Which leads me to my last point: I think its a horrible interface. It is
not like I would be telling dpkg beforehand which packages I am going to
install, so why are removes that special? And why do I have to share
this information with everyone else on the machine, including the user?


You keep mentioning "dpkg transactions": I have really no idea what you
mean by that, but my personal vision is that it means "dear dpkg, please
install A, B & C and remove D, E & F. Do it in any order you see fit. If
you are done, they should be all in the requested states, otherwise tell
me with a failure (expect if I said --no-triggers, then the trigger
states are fine, too)." And while I am dreaming, lets say iteration two
can also express "Oh, and if you can, prefer doing B first" (because
that is openssh-server and user wants it operational at all times).
That would allow apt (and presumably all other dpkg frontends) to drop
all of the ordering code² and replace it with one giant dpkg call and
everyone would be very happy as we now don't have more or less the same
code in every frontend (+ dpkg itself), but in one place.

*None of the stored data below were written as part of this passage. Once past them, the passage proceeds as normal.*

DFT results

crystal; symmetry; case; functional; n-type Seebeck coefficient S (CRTA, n = 10²⁰ cm⁻³, T = 300 K) [uV/K]; CRTA Seebeck coefficient α at a p-type carrier density of 10²⁰ cm⁻³ and 300 K [uV/K]
Hf2Ni2AlSb; I-42d, #122; temperature: 300, doping: 20; a constant relaxation time in r2SCAN with spin-orbit coupling; -172; 277
Mg2CdSb2; Ibca, #73; temperature: 300, doping: 20; a constant relaxation time in r2SCAN with spin-orbit coupling; -61; 110
MoSeS; P-6m2, #187; temperature: 300, doping: 20; a constant relaxation time in r2SCAN with spin-orbit coupling; -136; 157
LiTl5Ag4S10; I-4, #82; temperature: 300, doping: 20; a constant relaxation time in r2SCAN with spin-orbit coupling; -25; 196
ScAl3C3; P63/mmc, #194; temperature: 300, doping: 20; a constant relaxation time in r2SCAN; -133; 75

Computed values

low-density amorphous InGaZnO₄ (4.75 g/cm³), Zn atom (neighbours O at 1.93, 1.97, 2.03 and 2.05 Å; nearest metal Zn at 2.99 Å), defect-free, quenched sample 1 | r²SCAN (remark: not checked against measurements; a learned potential made the glass) | initial-state Zn 1s core-level binding energy shift relative to the Zn average in the defect-free film: -0.52 eV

DFT results

r2SCAN gives hexagonal Ni3In [P63/mmc, No. 194] a nearest-neighbour Ni–Ni distance of 2.48 Å and a shortest Ni–In distance of 2.65 Å. r2SCAN gives cubic Sc2GaS4 [Fd-3m, No. 227] a shortest Ga–S distance of 2.32 Å and a shortest Sc–S distance of 2.59 Å. r2SCAN predicts that trigonal Cs2MgMnH6 [P-3m1, No. 164] has a shortest Mn–H distance of 1.71 Å, a shortest Mg–H distance of 1.99 Å and a shortest Cs–H distance of 3.14 Å. r2SCAN predicts that orthorhombic Y2NpO6 [Immm, No. 71] has a shortest Np–O distance of 2.13 Å and a shortest Y–O distance of 2.29 Å. r2SCAN predicts that tetragonal ScNbZn6 [P4/mmm, No. 123] has a shortest Nb–Zn distance of 2.76 Å, a nearest-neighbour Zn–Zn distance of 2.76 Å and a shortest Sc–Zn distance of 2.80 Å. r2SCAN gives La2Rh3CuGa4 [P-4m2] a shortest Cu–Ga distance of 2.48 Å, a shortest Rh–Ga distance of 2.48 Å and a shortest La–Rh distance of 3.29 Å. r2SCAN gives tetragonal TaRh4Zn3 [P4/mmm, No. 123] a shortest Rh–Zn distance of 2.61 Å and a shortest Ta–Rh distance of 2.63 Å. r2SCAN predicts that rhombohedral HoCo12B6 [R-3m, No. 166] has a shortest Co–B distance of 2.00 Å and a shortest Ho–B distance of 2.99 Å. r2SCAN+rVV10 predicts that monoclinic Tl3NpSe4 [C2/c, No. 15] has a shortest Tl–Se distance of 2.71 Å and a shortest Np–Se distance of 2.82 Å. r2SCAN predicts that orthorhombic Mg2CuAu5 [Pbam, No. 55] has a shortest Cu–Au distance of 2.69 Å and a shortest Mg–Au distance of 2.77 Å. r2SCAN gives Ti6RhSb2 [P-62m] a shortest Ti–Rh distance of 2.51 Å and a shortest Ti–Sb distance of 2.82 Å. r2SCAN+rVV10 predicts that monoclinic Y4Se5S [C2/m, No. 12] has a shortest Y–Se distance of 2.72 Å and a shortest Y–S distance of 2.89 Å. r2SCAN gives monoclinic Au3SiP7 [P21/m, No. 11] a nearest-neighbour P–P distance of 2.18 Å, a shortest Au–P distance of 2.40 Å and a shortest Si–P distance of 2.41 Å. r2SCAN predicts that Tl2UOs3O12 [R-3m] has a shortest Os–O distance of 1.88 Å, a shortest U–O distance of 2.09 Å and a shortest Tl–O distance of 2.83 Å. r2SCAN predicts that half-Heusler LuNiSb has a shortest Lu–Ni distance of 2.70 Å and a shortest Ni–Sb distance of 2.70 Å. r2SCAN predicts that tetragonal Zr2Nb2Rh [I4/mmm, No. 139] has a nearest-neighbour Nb–Nb distance of 2.79 Å and a shortest Zr–Rh distance of 2.86 Å.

In reality on the other hand I have to micromanage dpkg with individual
commands in the right order, which I can only guess as I don't have all
the information (triggers, maintainerscripts, fileconflicts, …) at hand
to do it properly. And now, you are suggesting that I should make some
of these commands be global "orders of the day" where I have no idea
when they are executed, but it is nonetheless my responsibility to cancel
the orders if something goes wrong during the day while micromanaging the
rest.³ So that this is effectively increasing the amount of micromanaging
I have to perform as I have to keep track of the status of the orders of
the day now as well…


Best regards

David Kalnischkies


¹ On an intellectual level I have the same issue with all --pending
operations, just that apt is described as going from one good state to
another, so I have less problems saying that its okay for it to fix up
all the mess currently present, rather than limiting itself to what it
was explicitly told to do, with e.g. --configure --pending as this
improves the situation. Unneeded removals on the other hand…
² expect for cdroms, but we could invent something much simpler.
³ not to mention that apts orders are promoted by e.g. a power failure
to direct user orders because I obviously can't revert them in that
case while all install requests are lost. Not exactly ideal.
Also, temporary removes become very permanent this way. Very bad.